Work required: When the line containing "Zr3GeO8 & I-42m" appears in the entries below, begin printing there and stop after the line containing "K2MgMnF6 & C2/m"; print each of those lines exactly and no other line.

====== Exercise material

r2SCAN predicts that Sr2ZnH6 in P-3m1 has a mean Sr Bader volume of 17.8 Å3, a mean Zn Bader volume of 11.9 Å3 and a mean H Bader volume of 9.2 Å3.
r2SCAN predicts that Am2O2At in C2/m has a mean Am Bader volume of 21.6 Å3, a mean O Bader volume of 14.1 Å3 and a mean At Bader volume of 45.3 Å3.
r²SCAN+rVV10 predicts that Ba6Sb3O in Cmc2_1 has a mean Ba Bader volume of 35.4 Å3, a mean Sb Bader volume of 67.6 Å3 and a mean O Bader volume of 21.9 Å3.
r2SCAN gives Y2Ir2Si in C2/c a mean Y Bader volume of 15.2 Å3, a mean Ir Bader volume of 25.9 Å3 and a mean Si Bader volume of 16.4 Å3.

First-principles data

[BiF₃(H₂O)₂](aq) (distorted SPY-5, singlet) was studied in ωB97M-V/SMD//B3LYP-D4 with no outer waters, where its smallest Bi–F Wiberg bond index (WBI) equals 0.47, its largest Bi–F Wiberg bond order equals 0.52 and its Bi–O(water) Wiberg bond order equals 0.17.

First-principles data

Formula; Space group; System; Method; Result
In5NAs2Sb2; R3m, #160; -; DFT-LDA; density of states N(E) averaged over approximately EF ± 0.2 eV 0.172 states/eV per atom
PdCo3SiGe3; Cm, #8; -; HSE; density of states N(E) averaged over approximately EF ± 0.2 eV 0.254 states/eV per atom
Ge3Se2S; Amm2, #38; -0.8% biaxial strain in the (001) plane; r2SCAN+rVV10; "density of states N(E) averaged over approximately EF ± 0.2 eV 0.071 states/eV per atom; E(ε) − E(0) 0.914 meV atom⁻¹; avg. in-plane stress (+ = tension) -0.694 GPa"
Ni3Cu5; P4mm, #99; +2% uniaxial strain along [110], other dimensions held; r²SCAN; "density of states N(E) averaged over approximately EF ± 0.2 eV 0.860 states/eV per atom; E(ε) − E(0) 3.668 meV atom⁻¹; stress along the uniaxial loading direction (positive for tension) 5.446 GPa"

Simulation summary

r2SCAN+rVV10 gives Ra2SrCl6 (Immm) a formation energy from the elements of -2.93 eV per atom.
r2SCAN gives VCrGa (P3m1) a formation energy from the elements of -0.11 eV per atom.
According to DFT-r2SCAN, Ir19Al18Si24 in I4/mmm has a formation energy of -0.66 eV/atom. At the a learned potential (on structures that it relaxed and DFT didn't) level, MgMnO3 ilmenite (ion: O, by: vacancy, directions: 1) shows a migration barrier for O by vacancies along the easiest path, by a learned potential of 1.33 eV. At the DFT-r2SCAN level, AlB in Cmcm shows a volume of 9.9 Å³/atom. At the DFT-r2SCAN level, Sc2ZnSbBr in R-3m (non-spin-polarized) shows a volume of 24.6 Å³/atom. According to r²SCAN+rVV10, InSnS2Cl in Pnma has a bulk modulus of 29 GPa. At the r²SCAN+rVV10 level, KGa2Ge in P4/nmm shows a mean surface energy of the equilibrium shape of 0.39 J/m², a share of the equilibrium shape on its main form of face of 57 %, a flatness of the equilibrium shape of 2.8, an elongation of the equilibrium shape of 1, a sphericity of the equilibrium shape of 0.76 and a formation energy of a 5 nm particle of -0.124 eV per atom. According to DFT-r2SCAN, the (100) surface of Ni7CuGe2Si2 in Pm (remark: on the Cu side of (100), with the saddle 0.26 eV below the gas) has a barrier to splitting gaseous H2 in r2SCAN of 0 eV. According to r²SCAN+U, La3Bi5O12 in P-1 has a magnetic moment of 0.00 μB/atom.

DFT results

crystal	symmetry	case	functional	result	experiment
BaHfF6	R-3	-	r²SCAN	density 6.02 g/cm³; energy above competing phases 29 meV/atom; cohesive energy 5.87 eV/atom	-
Hg3NbF6	P-31m	-	rev-vdW-DF2	density 7.76 g/cm³; energy above competing phases -43 meV/atom; states at Fermi level 0.09 per eV per atom	-
CsTlBi2S4	R-3m	-	r2SCAN+rVV10	density 6.46 g/cm³; energy above competing phases 1 meV/atom; cohesive energy 3.28 eV/atom	-
Ni2Zn3	P4/m	-	r²SCAN	density 8.69 g/cm³; energy above competing phases 27 meV/atom; cohesive energy 2.95 eV/atom; states at Fermi level 0.40 per eV per atom	-
CeFePN	P4/nmm	-	r²SCAN	density 6.25 g/cm³; energy above competing phases 38 meV/atom; cohesive energy 5.37 eV/atom; states at Fermi level 0.06 per eV per atom	-
TlAgHfTe3	P2_1/m	-	r²SCAN	density 7.90 g/cm³; energy above competing phases -15 meV/atom; cohesive energy 3.66 eV/atom	-
NaZr2NbN4	Cmmm	-	r²SCAN	density 6.29 g/cm³; cohesive energy 6.25 eV/atom; states at Fermi level 0.25 per eV per atom	-
Heusler Ni2MnSn	Fm-3m	-	r²SCAN	density 8.86 g/cm³; energy above competing phases 10 meV/atom; cohesive energy 4.19 eV/atom; states at Fermi level 0.50 per eV per atom	-
LuScAl2O6	P31m	NM calculation	r²SCAN	density 5.74 g/cm³; cohesive energy 6.81 eV/atom	-
NaH (sodium hydride)	Fm-3m	-	r²SCAN	density 1.45 g/cm³; energy above competing phases -288 meV/atom; cohesive energy 1.99 eV/atom	density = 1.36 g/cm³ (rock-salt), cohesive energy = 91.7 kcal/mol (atomization energy per formula unit)
NbSeS	P6_3mc	-	r2SCAN+rVV10	density 5.40 g/cm³; energy above competing phases 10 meV/atom; cohesive energy 5.30 eV/atom; states at Fermi level 0.44 per eV per atom	-
InSnTe	R-3m	-	r2SCAN+rVV10	density 5.58 g/cm³; energy above competing phases 16 meV/atom; cohesive energy 3.15 eV/atom	-
La2ScIn	P4/mmm	-	r²SCAN	density 6.16 g/cm³; energy above competing phases 66 meV/atom; cohesive energy 3.89 eV/atom; states at Fermi level 0.93 per eV per atom	-
B2 MgRh	-	-	r²SCAN	density 7.16 g/cm³; energy above competing phases -75 meV/atom; cohesive energy 4.04 eV/atom; states at Fermi level 0.45 per eV per atom	-
LaScBe4C4	P4/mmm	-	r²SCAN	density 4.72 g/cm³; cohesive energy 5.66 eV/atom; states at Fermi level 0.288 per eV per atom	-
KNaRe2N4	P-3m1	-	r²SCAN	density 9.07 g/cm³; states at Fermi level 0.01 per eV per atom	-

We ran r2SCAN+rVV10 on Cs2ZrI4Cl2 (space group C2/m) and found that its average Cs Bader charge is 0.84 e, its average Zr Bader charge is 2.20 e, its average I Bader charge is -0.62 e and its average Cl Bader charge is -0.70 e.
We ran HSE06 on γ-CuMoO4 and found that its theoretical smallest valence-to-conduction band separation at the same k-point is 3.43 eV.
We ran r2SCAN on La2RhPt6B (space group R-3m) and found that its absorption cross section per particle volume (C_abs/V) for a small sphere immersed in water, 400 to 700 nm is 17 μm²/μm³ and its absorption cross section per particle volume (C_abs/V) for a small sphere immersed in water, 700 to 1350 nm is 4.7 μm²/μm³.
We ran r2SCAN+rVV10 on K2TlGdI6 (space group C2) and found that its Bader volume averaged over K sites is 22.8 Å³, its Bader volume averaged over Tl sites is 33.5 Å³, its Bader volume averaged over Gd sites is 18.4 Å³ and its Bader volume averaged over I sites is 56.2 Å³.
When NiCoMnS3 (space group P2_1/m) is calculated with r2SCAN+rVV10, the electric field gradient (EFG) Vzz at nickel nuclei is 3.38 ×10²¹ V/m², the EFG asymmetry (Ni) is 0.95, the Ni NQCC (absolute value) is 13.2 MHz, the highest-frequency Ni NQR line is 7.54 MHz, the electric field gradient (EFG) Vzz at cobalt nuclei is -5.10 ×10²¹ V/m² and the EFG asymmetry (Co) is 0.51.
We ran HSE06 on 6H-Ba3CaIr2O9 (space group C2/c) and found that its largest absolute integrated magnetization in any Ir atomic sphere is 0.55 μ_B and its largest absolute integrated magnetization in any O atomic sphere is 0.12 μ_B.
When SrScZn4 (space group P6/mmm) is calculated with r2SCAN, the ρ × λ (worst axis) is 34.3 ×10⁻¹⁶ Ω m².
We ran r2SCAN+rVV10 shifted to the HSE06 gap on NbI2Br2 (space group Immm) and found that its refractive index n along [100] at λ = 589 nm is 3.27, its nb(589 nm) is 3.23 and its nc(589 nm) is 2.91.
When Cr2O5 (space group P2_12_12_1) is calculated with r2SCAN+U, the shear modulus μ is 35.4 GPa, the Young's modulus is 84.6 GPa, the negative ratio of transverse to axial strain is 0.20, the D_calc is 3.17 g cm⁻³, the bulk modulus is 45.3 GPa and the universal elastic anisotropy index is 2.3.
We ran r2SCAN+U+rVV10 shifted to the HSE06 gap on V2OF7 (space group Pc) and found that its optical absorption edge at 1 μm⁻¹ (direct transitions only) is 3.14 eV, its theoretical onset energy in excess of the band gap Eg is 0.03 eV, its optical absorption edge at 10 μm⁻¹ (direct transitions only) is 3.81 eV, its α_dir(589 nm) is 0.00 per μm and its ideal solar cell efficiency for a 0.5 μm thick absorber with direct absorption only is 2.9 %.
We ran r2SCAN on Zr5TiIn6 (space group Immm) and found that its first-neighbor distance r(Zr–Ti) is 3.07 Å, its first-neighbor distance r(Zr–In) is 3.08 Å, its NN In–In separation is 3.10 Å and its NN Zr–Zr separation is 3.11 Å.
When PdCrO4 (space group I4_1md) is calculated with r2SCAN, the L* value is 61, the CIE a* is 6, the color parameter b* is -3 and the metric chroma C*ab is 7.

First-principles data

crystal	symmetry	functional	mass per unit volume [g cm⁻³]	average nearest-neighbour interatomic distance [Å]	lattice parameter along the a axis [Å]	mean distance between the gold site and the 6 closest atoms [Å]
CsRbAuInCl6	F-43m	PBEsol	4.438	2.776	10.36	2.637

DFT results

Calculations on W3Mo4Mn (space group No. 229) with r2SCAN meta-GGA yield a maximum magnetic moment on an individual atom of 3.25 μ_B, a μ0M of 0.23 T, an absolute spin polarisation at the Fermi level of 3 % and an E(lowest non-FM order) − E(FM) of 141 meV per magnetic atom. Calculations on MgZr2I4Cl2 (space group P-3m1) (temperature: 300) with Boltzmann equation in r2SCAN+rVV10 yield an orientation-averaged phonon thermal conductivity at 300 K from r²SCAN Boltzmann transport calculations of 7.14 W/(m·K). With r2SCAN+rVV10, we obtain for Ag4CuI4Br (space group I4) a formation energy per atom of -0.23 eV per atom. Calculations on MnBr2 (space group No. 122) with r2SCAN+U yield a me* of 0.56 mₑ. Calculations on NbO2F (space group No. 123) with derived from perturbation theory for the dielectric response (r2SCAN) yield a maximum principal refractive index n_max of 2.45 and a max. principal BEC of Nb of 11.20 e. Calculations on Zr4RuPt (space group No. 97) (wavelength: 633, thickness: 10) with r2SCAN meta-GGA yield a minimum plasma energy over polarizations of 3.26 eV, a ratio of the second-largest to the largest principal plasma energy of 1, a 633 nm reflectivity of 57 %, a plasmonic FOM (−Re ε/Im ε) at 633 nm of 0.01, a CIELAB lightness of 80 and an a* of 0.00. With r2SCAN meta-GGA, we obtain for KNaRe2N4 (space group No. 164) a magnetic moment of 0.00 Bohr magnetons per atom. With r2SCAN+rVV10, we obtain for Rh2CuSb (space group No. 139) a crystal density of 11.24 g/cc, a decomposition energy ΔEd (compound minus competing phases) of -33 meV/atom, an atomization energy per atom of 4.97 eV per atom and a DOS at the Fermi level of 0.32 per eV per atom. Calculations on LiSiC2 (space group No. 164) (gap: HSE06, wavelength: 589, thickness: 500) with r2SCAN with independent particles and HSE06's gap, at 589 nm yield a real part of the refractive index at 589 nm (provided the direct gap exceeds the photon energy) of 2.51 and a Δn at 589 nm (for hν < direct Eg) of 0.136. Calculations on LaIn3 (space group No. 221) with phonons alone in PBEsol, at 300 K yield an electron mean free path λ (300 K) of 8.4 nm. Calculations on Hg2HfCl6 (space group No. 2) with rev-vdW-DF2 yield a calculated minimum direct band gap of 2.55 eV. Calculations on LaPtSn (space group P-62m) with GGA-PBEsol yield a logarithmically averaged phonon energy ħω_log of 9.9 meV and a λ × mean-squared phonon energy of 22 meV². Calculations on NaCo2AuO4 (space group No. 187) with r2SCAN+U yield a crystal density of 8.20 g/cc and a decomposition energy ΔEd (compound minus competing phases) of 8 meV/atom. Calculations on orthorhombic LaTaO4 with r2SCAN meta-GGA (remark: without LO-TO splitting) yield a maximum zone-center phonon frequency (no LO-TO splitting) of 828 cm⁻¹. Experimentally, LaTaO4 (P21/c) has a highest zone-centre phonon of 832 cm⁻¹ (polycrystal, 97.5% dense, infrared reflectivity fit). Calculations on LiH2PO4 (space group No. 33) with r2SCAN meta-GGA yield an electronic contribution to the dielectric constant of 2.24, a frequency of the lowest-lying optic mode at the zone centre of 78 cm⁻¹ and a highest Γ-point phonon frequency including LO–TO splitting of 3287 cm⁻¹. Calculations on KCd4P3 (space group R-3m) with r2SCAN meta-GGA yield a magnetic moment of 0.00 Bohr magnetons per atom.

| crystal | system | theory | remark | result |
|---|---|---|---|---|
| H interstitial in 2:1:1 (In:Ga:Zn) amorphous In-Ga-Zn oxide | S6 (171-atom structural model) | DD-PBE0 + transition-state theory with r2SCAN prefactors | a learned potential made the glass; the activation energy is too high, to judge by measurements | Arrhenius activation energy of the defect diffusivity (q = +1, 100–400 °C) 1.20 eV; log10 of the frequency factor D0 for diffusion in cm²/s, charge +1, 100–400 °C -1.3 |
| amorphous HfO2 with 6.7 OH per nm² | HfCl4 adsorbed on a full inhibitor layer of (dimethylamino)trimethylsilane (bound by SiMe3(NMe2) + H* → SiC3H9* + C2H7N; 2.5 per nm²), 1.19 nm² cell | transition-state theory on rev-vdW-DF2//r2SCAN+rVV10 | not checked against measurements; one patch of a glass that a learned potential made; with estimated vibrations | molecular desorption activation energy from the local Arrhenius slope at 250 °C 0.79 eV; 150 °C rate constant for desorption as the intact molecule, as log10(k/s⁻¹) 9.5; 250 °C rate constant for desorption as the intact molecule, as log10(k/s⁻¹) 11.3; 350 °C rate constant for desorption as the intact molecule, as log10(k/s⁻¹) 12.5 |
| amorphous indium gallium zinc oxide with an atomic ratio of In:Ga:Zn = 1:3:6 | O atom (bonded to 2 In and 2 Zn at 1.94 to 2.21 Å), defect-free, melt-quenched sample 1 | r²SCAN | such values missed their lab check; a learned potential made the glass; the sign means little, as η is near 1 | nuclear quadrupole coupling constant C_Q of ¹⁷O -1.51 MHz; quadrupolar asymmetry 0.91 |
| amorphous SiOCN with 11% H and one added In atom | for q = 0, averaged over cells with only the lowest-energy site of each counted | r²SCAN | this method missed its lab check; the glass is a bond-switching model | minimum interatomic distance to In 2.56 Å |
| C3H4N2 binding to [Ga(C3H4N2)(H2O)5]³⁺ in water (giving [Ga(C3H4N2)2(H2O)4]³⁺ + H2O) | ligand, in any protonation state: pyrazole | r2SCAN-D4/SMD//B3LYP-D4 with 12 explicit outer waters | the same calculation in ωB97M-V/SMD missed its lab check; the method's mean absolute error on like measurements is 1.9 log units | log stability constant (log₁₀ K) at 25 °C 2.8 |
| the reaction TiBr4(g) + 8 SiH3Cl(g) → TiSi2(s) + 2 SiBr2(g) + 4 SiCl2(g) + 12 H2(g) | - | rev-vdW-DF2 | this method missed its lab check, putting depositions too far uphill | electronic contribution to the reaction energy 7.62 eV; reaction Gibbs energy at 200 °C with all gaseous species at partial pressures of 1 bar 1.73 eV; reaction Gibbs energy at 300 °C with all gaseous species at partial pressures of 1 bar 0.64 eV; reaction Gibbs energy at 400 °C with all gaseous species at partial pressures of 1 bar -0.46 eV |
| gas-phase dissociative electron attachment e⁻ + IrMeCl2 → IrMeCl + Cl⁻ | - | CCSD(T)//ωB97X-D3(BJ) | not checked against measurements; a ground state's spin is unsure | thermochemical onset at 0 K 0.11 eV |
| HF-mediated Si–O bond hydrolysis in SiF3–OSiH3 (SiO2 cluster model) in water | with 3 extra explicit water molecules and 1 M etchant, via an associative route other than the lowest route identified | LC-ωPBE-D3(BJ)/SMD//B3LYP-D4 | this method missed its lab check | Gibbs free energy barrier at 25 °C (largest rise from the reactants or any preceding minimum) 56.0 kJ/mol |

First-principles data

Crystal; System; Theory; Remark; Activation barrier (from the adsorbed state) [eV]; Transition-state energy (relative to the separated reactants) [eV]; Reverse barrier (from the adsorbed products) [eV]; Overall barrier (largest rise from any state to a later one, desorption included) [eV]
amorphous SiO₂ with a surface OH density of 4.1 nm⁻²; reaction O-H* + Si2H6 → O-SiH2(SiH3)* + H2 (first ligand exchange), periodic cell with a 1.45 nm² cross section; rev-vdW-DF2//r2SCAN+rVV10; "r2SCAN+rVV10 missed its lab check on barriers; one patch of a glass that a learned potential made"; 1.54; 0.99; 2.05; 1.54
Calculated properties

crystal & space group & case & theory & remark & result & experiment \\
\hline
ZrSi2 & Cmcm & (001) surface, 9.1 Å film & DFT-PBE & doubtful: it includes the strain energy of another functional's geometry & E_surf 1.5 J/m^2 & - \\
GeSiO4 & C2221 & (110) surface, 10.0 Å film & DFT-PBE & doubtful: it includes the strain energy of another functional's geometry & E_surf 1.1 J/m^2 & - \\
Zr3GeO8 & I-42m & neutral vacancy on the Zr sublattice (8-fold site), supercell size: 24 atoms & DFT-PBE & - & theoretical energy gap between occupied and unoccupied states 0.000 eV & - \\
MoW3Pt6Au6 & I4mm & - & DFT-PBE & - & volume 17 Å3/atom & - \\
NaMnP & P4/nmm & (100)-oriented surface, t_film = 11.1 Å & DFT-PBEsol & - & E_surf 1.2 J/m^2 & - \\
BeBr2 & Ibam & Cl substituting for Br, 1 in 20 & PBE+D3(BJ) & - & a 5.503 Å; unit cell dimension b 10.43 Å; c lattice constant 5.500 Å; average nearest-neighbor distance at the 2-coordinate dopant site 2.034 Å; relative change in volume per atom -0.728 % & - \\
alpha-cristobalite SiO2 & P41212 & (001) surface, 5.3 Å film & DFT-PBE & - & ionization energy 7.9 eV & SiO2 (amorphous): ionisation energy 9.4 eV \\
germanium phosphide & C2/m & nanosheet, 3-layer slab & HSE06@PBE & - & E_vac − E_CBM 3.9 eV & - \\
K2MgMnF6 & C2/m & (110)-oriented surface, t_film = 12.4 Å & HSE03 & - & theoretical energy gap 4.3 eV & - \\
In6Te5S & Cm & - & SevenNet-l3i5+D3(BJ) (machine-learned potential) & - & polycrystalline shear modulus in the Voigt-Reuss-Hill approximation 10.98 GPa; VRH Young's modulus 28.69 GPa; maximum phonon frequency at Γ (simulation cell) 218.5 cm-1; ν_H 0.307 & - \\
CsRbCd2Br6 & Fm-3m & - & DFT-PBEsol & - & theoretical energy gap 0.7 eV & - \\
In3PAs2 & P3m1 & (11-20)-oriented surface, t_film = 4.3 Å & DFT-PBEsol & - & mean NN distance 2.541 Å; film thickness t from the outermost nuclear positions 2.786 Å; shortest interatomic contact 2.485 Å & - \\
In4N3Cl3 & Cm & - & DFT (LDA) & doubtful: the gap is so narrow that the bands may be crossed or inverted & theoretical energy gap 0.1 eV & - \\
KRbSn2O3 & R-3m & In substitutional on Sn, 1/8 substitution & PBEsol+D3 & doubtful & net magnetic moment of the simulation cell (spin only) 0.404 μB; maximum local spin moment 0.148 μB & - \\
LaGaSc2O6 & R3 & neutral vacancy on the Sc sublattice (site 2 of 2), supercell size: 40 atoms & DFT-PBE & - & average displacement of first-nearest-neighbor atoms away from the defect site 0.278 Å; maximum atomic displacement in the host lattice 0.394 Å & - \\
InGaAsSb & R3m & (11-20)-oriented surface, t_film = 8.8 Å & DFT-PBE & - & ionization energy 4.7 eV & - \\
NbW2ReS8 & Pmm2 & - & rev-vdW-DF2 & - & theoretical largest spacing between adjacent energy levels near the Fermi level 0.642 eV; theoretical energy gap between occupied and unoccupied states 0.642 eV & - \\
NbWSe2Te2 & P-6m2 & In substitutional on W, 1/4 substitution & vdW-DF-C09 & doubtful: it includes the strain energy of another functional's geometry & substitution energy 2.4 eV & - \\
WMoAl6 & P-1 & - & DFT-PBE & - & total magnetic moment per atom 0.1 μB/atom & - \\
AuAg & - & (11-20)-cut slab, ~9 Å slab cut parallel to {110} of the cubic parent structure, with Pd occupying the outermost Ag sites & WC & - & density of states within about 0.2 eV of the Fermi energy 0.344 states/eV per atom & - \\
Al2AsN & P4/mmm & - & DFT-HSE06 & - & theoretical energy gap 0.0 eV & - \\
GeSb2Se2Te2 & R3m & - & r2SCAN+rVV10 & - & formation energy -0.1 eV/atom & - \\
zinc germanium nitride & R-3m & - & HSE06+D3(BJ) & - & theoretical energy gap 2.1 eV & ZnGeN2 (Pna21): band gap 3.3 eV (approximate value) \\
Zr6CN5 & C2/m & (100)-oriented surface, t_film = 14.5 Å & PW91 & doubtful: it includes the strain energy of another functional's geometry & E_surf 2.6 J/m^2 & - \\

*CH3CNHCH2 → *CH3CNHCH + *H over Ru(10-15) was studied in rev-vdW-DF2 (remark: this method missed its lab check), where its forward activation barrier from the adsorbed reactant equals 0.51 eV.

Within optB88-vdW//rev-vdW-DF2, the reaction Mo(EtCp)2* → Mo(cyclo[C(CH2CH2)CHCHCHCH])(EtCp)* + H* on Mo(110) (remark: the same calculation in rev-vdW-DF2 missed its lab check) is found to have a forward activation barrier from the adsorbed reactant of 0.82 eV.

Within optB88-vdW//rev-vdW-DF2, the reaction CH3O* → HCHO* + H* on Rh(211) (remark: the same calculation in rev-vdW-DF2 missed its lab check) is found to have a forward activation barrier from the adsorbed reactant of 0.74 eV.

Within rev-vdW-DF2, the dissociation of adsorbed BO into adsorbed B and O on Al-terminated θ-CuAl2(001) (remark: this method missed its lab check) is found to have a forward activation barrier from the adsorbed reactant of 0.71 eV.

the reaction BHOC(CH3)(CHC(CH3)(O))* → acac* + BH* on Ir(111) (acac: acetylacetonate) was studied in optB88-vdW//rev-vdW-DF2 (remark: the same calculation in rev-vdW-DF2 missed its lab check), where its forward activation barrier from the adsorbed reactant equals 0.78 eV.

Within RPBE//rev-vdW-DF2, dissociation of adsorbed CH3CH2CH2CH into CH3CH2CH2C* and H* on Si-terminated C54 TiSi2(111) is found to have a forward activation barrier from the adsorbed reactant of 0.56 eV.

Within r²SCAN+rVV10//rev-vdW-DF2, SiH2F* dissociation to SiHF* + H* on Si-terminated RhSi(011), a MnP-type structure indexed with b < a < c (remark: the same calculation in rev-vdW-DF2 missed its lab check; the saddle is mainly another motion than the bond's breaking) is found to have a forward activation barrier from the adsorbed reactant of 0.15 eV.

r2SCAN meta-GGA predicts that the chlorine–vacancy pair moving on the sulfur sublattice in zincblende ZnS (space group No. 216) (path: the lowest for long-range travel, charge +1) (remark: a rival form or path lies close; it may have changed its form; not checked against measurements) has a minimum hopping barrier among orientations at ε$_{biaxial}$ = -2% in the (001) plane of 2.884 eV. r2SCAN meta-GGA predicts that B migration by the interstitial mechanism in C (space group Fd-3m) (path: the lowest for long-range travel, charge -1) (remark: a rival form or path lies close; it may have changed its form; this method missed its lab check) has a minimum hopping barrier among orientations at ε$_{biaxial}$ = -2% in the (001) plane of 4.553 eV.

First-principles data

formula  symmetry  theory  remark  highest-frequency Γ mode without LO–TO splitting [cm^-1]
PdV  P4/mmm  PBEsol  without LO-TO splitting  239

============

Answer section:
Zr3GeO8 & I-42m & neutral vacancy on the Zr sublattice (8-fold site), supercell size: 24 atoms & DFT-PBE & - & theoretical energy gap between occupied and unoccupied states 0.000 eV & - \\
MoW3Pt6Au6 & I4mm & - & DFT-PBE & - & volume 17 Å3/atom & - \\
NaMnP & P4/nmm & (100)-oriented surface, t_film = 11.1 Å & DFT-PBEsol & - & E_surf 1.2 J/m^2 & - \\
BeBr2 & Ibam & Cl substituting for Br, 1 in 20 & PBE+D3(BJ) & - & a 5.503 Å; unit cell dimension b 10.43 Å; c lattice constant 5.500 Å; average nearest-neighbor distance at the 2-coordinate dopant site 2.034 Å; relative change in volume per atom -0.728 % & - \\
alpha-cristobalite SiO2 & P41212 & (001) surface, 5.3 Å film & DFT-PBE & - & ionization energy 7.9 eV & SiO2 (amorphous): ionisation energy 9.4 eV \\
germanium phosphide & C2/m & nanosheet, 3-layer slab & HSE06@PBE & - & E_vac − E_CBM 3.9 eV & - \\
K2MgMnF6 & C2/m & (110)-oriented surface, t_film = 12.4 Å & HSE03 & - & theoretical energy gap 4.3 eV & - \\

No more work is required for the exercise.